Automated Actions with Code

For a few years now I’ve gotten used to setting up projects as code repositories (by this I really mean GitHub repositories, but I assume there are other providers to host versioned code). The point of these repositories is to make it easy to track changes to a collection of code, even when a group of people is collaborating and updating different parts of the code. For a while I thought that my sophistication with this system would develop mostly in the areas of managing and tracking these code changes (pull requests, working on branches, etc.), but in the last few months my eyes have been opened to a whole new world of automated tests or “actions.”

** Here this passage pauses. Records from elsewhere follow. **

Calculated properties

crystal	symmetry	case	measured	functional	remark	result
MoP2	C2/m	-	-	PBEsol	without LO-TO splitting	highest optical phonon frequency at Γ 478 cm⁻¹
V4WRu	P4/mmm	-	-	TPSS	-	average volume per atom 13.5 Å³/atom
CrB-type niobium monoboride	Cmcm, orthorhombic	under biaxial strain of +3% in the (010) plane	unstrained NbB (B_f, Cmcm): band gap 0 eV (a metal, no gap)	PBEsol+DMFT	-	calculated E_gap 0.00 eV
LaAuGe	P-6m2, hexagonal	-	LaAuGe (P63mc): volume 23.45 Å³/atom (diffraction)	r2SCAN	-	average volume per atom 24.1 Å³/atom
HgTlAs3O6	R3, rhombohedral	-	-	r2SCAN+rVV10	-	ΔH_f -1.04 eV per atom
Cr2MoSi	Ama2, orthorhombic	-	-	r2SCAN	-	mean interatomic distance between chromium and its 14 nearest neighbouring atoms 2.690 Å
HfLiNi	I4mm, tetragonal	-	-	optPBE-vdW	-	average volume per atom 15.4 Å³/atom
Ba2Sb2O2Te3	C2/m, monoclinic	-	-	LDA	-	calculated E_gap 0.66 eV
BaAgZnGa2	I-4m2	-	-	HSE06	-	lowest Γ-point phonon frequency excluding acoustic modes (imaginary reported as negative) 48.94 cm⁻¹
ScRhZn4	F-43m	-	-	SevenNet-0 (machine-learned potential)	-	ΔH_f -0.39 eV per atom
Ca2BiSb2	Immm, orthorhombic	under biaxial strain of +1.2% in the (100) plane	-	r2SCAN	without LO-TO splitting	highest optical phonon frequency at Γ 176 cm⁻¹
Ca2MgTe3	P-3m1, trigonal	-	-	PBEsol	-	average volume per atom 29.4 Å³/atom
NaLiMgTe2	I-4m2, tetragonal	-	-	HSE06	-	calculated lowest direct band-gap energy E_dir 2.637 eV
HfCdGa2	P4/mmm, tetragonal	-	-	MS-PBEl	-	electronic density of states near the Fermi level (within about 0.2 eV) 0.323 states/eV per atom; avg. Fermi velocity v_F 7.751 10⁵ m/s
ScGa2Cu3O6	C2/m, monoclinic	-	-	r2SCAN	-	density 5.630 g/cm³; avg. NN distance r_NN 1.894 Å; unit cell dimension a 5.293 Å; b 9.165 Å; lattice parameter c 5.994 Å; interaxial angle β in the conventional cell 107.1 degrees
ZrGe	Cmcm	-	-	r2SCAN	without LO-TO splitting	highest optical phonon frequency at Γ 251 cm⁻¹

DFT results

With transition-state theory on rev-vdW-DF2//r2SCAN+rVV10, we obtain for bis(ethylcyclopentadienyl)ruthenium adsorbed on a full inhibitor layer of butylphosphonic acid (bound by BuPO3H2 → PC4H10O3* + ½ H2; 5.4 per nm²) on clean W(110) (1.48 nm² supercell, gas pressure 10 Pa) (remark: not checked against measurements; with estimated vibrations) a log10 of the equilibrium fractional coverage by the intact molecule, ignoring reactions (250 °C) of -10.4.

With transition-state theory on HSE06-D3(BJ)//r2SCAN+rVV10, we obtain for (cyclopentadienyl)tris(dimethylamido)hafnium adsorbed on a full inhibitor layer of (dimethylamino)trimethylsilane (bound by SiMe3(NMe2) + H* → SiC3H9* + C2H7N; 2.8 per nm²), less one molecule per cell, on amorphous SiO2 surface bearing 4.1 OH groups per nm² (1.45 nm² supercell, gas pressure 10 Pa) (remark: not checked against measurements; one patch of a glass that a learned potential made; the slab has a lower form; with estimated vibrations) a log10 of the equilibrium fractional coverage by the intact molecule, ignoring reactions (250 °C) of -8.2.

With transition-state theory on optB88-vdW//r2SCAN+rVV10, we obtain for tricarbonyl(trimethylenemethane)ruthenium adsorbed on a full inhibitor layer of hexanethiol (bound by HexSH → C6H13S* + ½ H2; 5.7 per nm²), less one molecule per cell, on clean Ru(0001) (1.57 nm² supercell, gas pressure 10 Pa) (remark: not checked against measurements; with estimated vibrations) a log10 of the equilibrium fractional coverage by the intact molecule, ignoring reactions (250 °C) of -6.9.

Calculations on 1,2-ethanedithiol adsorbed on amorphous Si3N4, surface groups: 4.3 NH2/nm² + 4.3 NH/nm² (1.16 nm² supercell, gas pressure 10 Pa) with transition-state theory on ωB97M-V//r2SCAN+rVV10 (remark: not checked against measurements; one patch of a glass that a learned potential made; the slab has a lower form) yield a log10 of the equilibrium fractional coverage by the intact molecule, ignoring reactions (250 °C) of -5.3.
With AMSET without the carriers' screening of phonons (r2SCAN's bands fitted to HSE06's, with spin-orbit coupling), we obtain for orthorhombic ordered Mg0.75Cd0.25O (space group Pmn21) a share of polar phonons in the pure crystal's scattering of holes at 900 K of 75 %, a ratio of the best axis's peak power factor with holes at 900 K by AMSET to the worst axis's at that doping of 9.0, a peak power factor with holes at 900 K by AMSET along the best axis of 3.9 μW/(cm K²), a conductivity with 10¹⁹ holes per cm³ at 900 K by AMSET of 0.00 S/cm and a mobility with 10¹⁹ holes per cm³ at 900 K by AMSET of 0.0 cm²/(V s).
With AMSET without the carriers' screening of phonons (r2SCAN's bands fitted to HSE06's, with spin-orbit coupling), we obtain for MgCdTeS (space group P3m1) a share of polar phonons in the pure crystal's scattering of holes at 900 K of 91 %, a ratio of the best axis's peak power factor with holes at 900 K by AMSET to the worst axis's at that doping of 74.6, a peak power factor with holes at 900 K by AMSET along the best axis of 8.3 μW/(cm K²), a conductivity with 10¹⁹ holes per cm³ at 900 K by AMSET of 17 S/cm and a mobility with 10¹⁹ holes per cm³ at 900 K by AMSET of 11 cm²/(V s).
With AMSET without the carriers' screening of phonons (r2SCAN's bands fitted to HSE06's, with spin-orbit coupling), we obtain for tetragonal SrAgTeF (space group P4/nmm) a share of polar phonons in the pure crystal's scattering of holes at 900 K of 98 %, a ratio of the best axis's peak power factor with holes at 900 K by AMSET to the worst axis's at that doping of 54.6, a peak power factor with holes at 900 K by AMSET along the best axis of 8.0 μW/(cm K²), a conductivity with 10¹⁹ holes per cm³ at 900 K by AMSET of 6 S/cm and a mobility with 10¹⁹ holes per cm³ at 900 K by AMSET of 4 cm²/(V s).
With AMSET without the carriers' screening of phonons (r2SCAN's bands fitted to HSE06's, with spin-orbit coupling), we obtain for BaCaSn (space group Pnma) a share of polar phonons in the pure crystal's scattering of holes at 900 K of 90 %, a ratio of the best axis's peak power factor with holes at 900 K by AMSET to the worst axis's at that doping of 5.7, a peak power factor with holes at 900 K by AMSET along the best axis of 10.4 μW/(cm K²), a conductivity with 10¹⁹ holes per cm³ at 900 K by AMSET of 10 S/cm and a mobility with 10¹⁹ holes per cm³ at 900 K by AMSET of 4 cm²/(V s).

Of course, providers like GitLab, CircleCI, TravisCI, etc. have been providing tools for automated code execution for some time, but I never ended up setting those systems up myself and so they seemed a bit too intimidating to start out with. Then, sometime last year GitHub introduced a new part of their website called “Actions” and I started to dive in.

The idea with these actions is that you can automatically execute some compute using the code in your repository. This compute has to be pretty limited, can’t use that much resources and can’t run for that long, but it’s more than enough capacity to do some really useful things.

Pipeline Validation

One task I spend time on is building small workflows to help people run bioinformatics. Something that I’ve found very useful with these workflows is that you can set up an action which will automatically run the entire pipeline and report if any errors are encountered. The prerequisite here is that you have to be able to generate testing data which will run in ~5 minutes, but the benefit is that you can test a range of conditions with your code, and not have to worry that your local environment is misleading you. This is also really nice in case you are making a minor change and don’t want to run any tests locally — all the tests run automatically and you just get a nice email if there are any problems. Peace of mind! Here is an example of the configuration that I used for running this type of testing with a recent repository.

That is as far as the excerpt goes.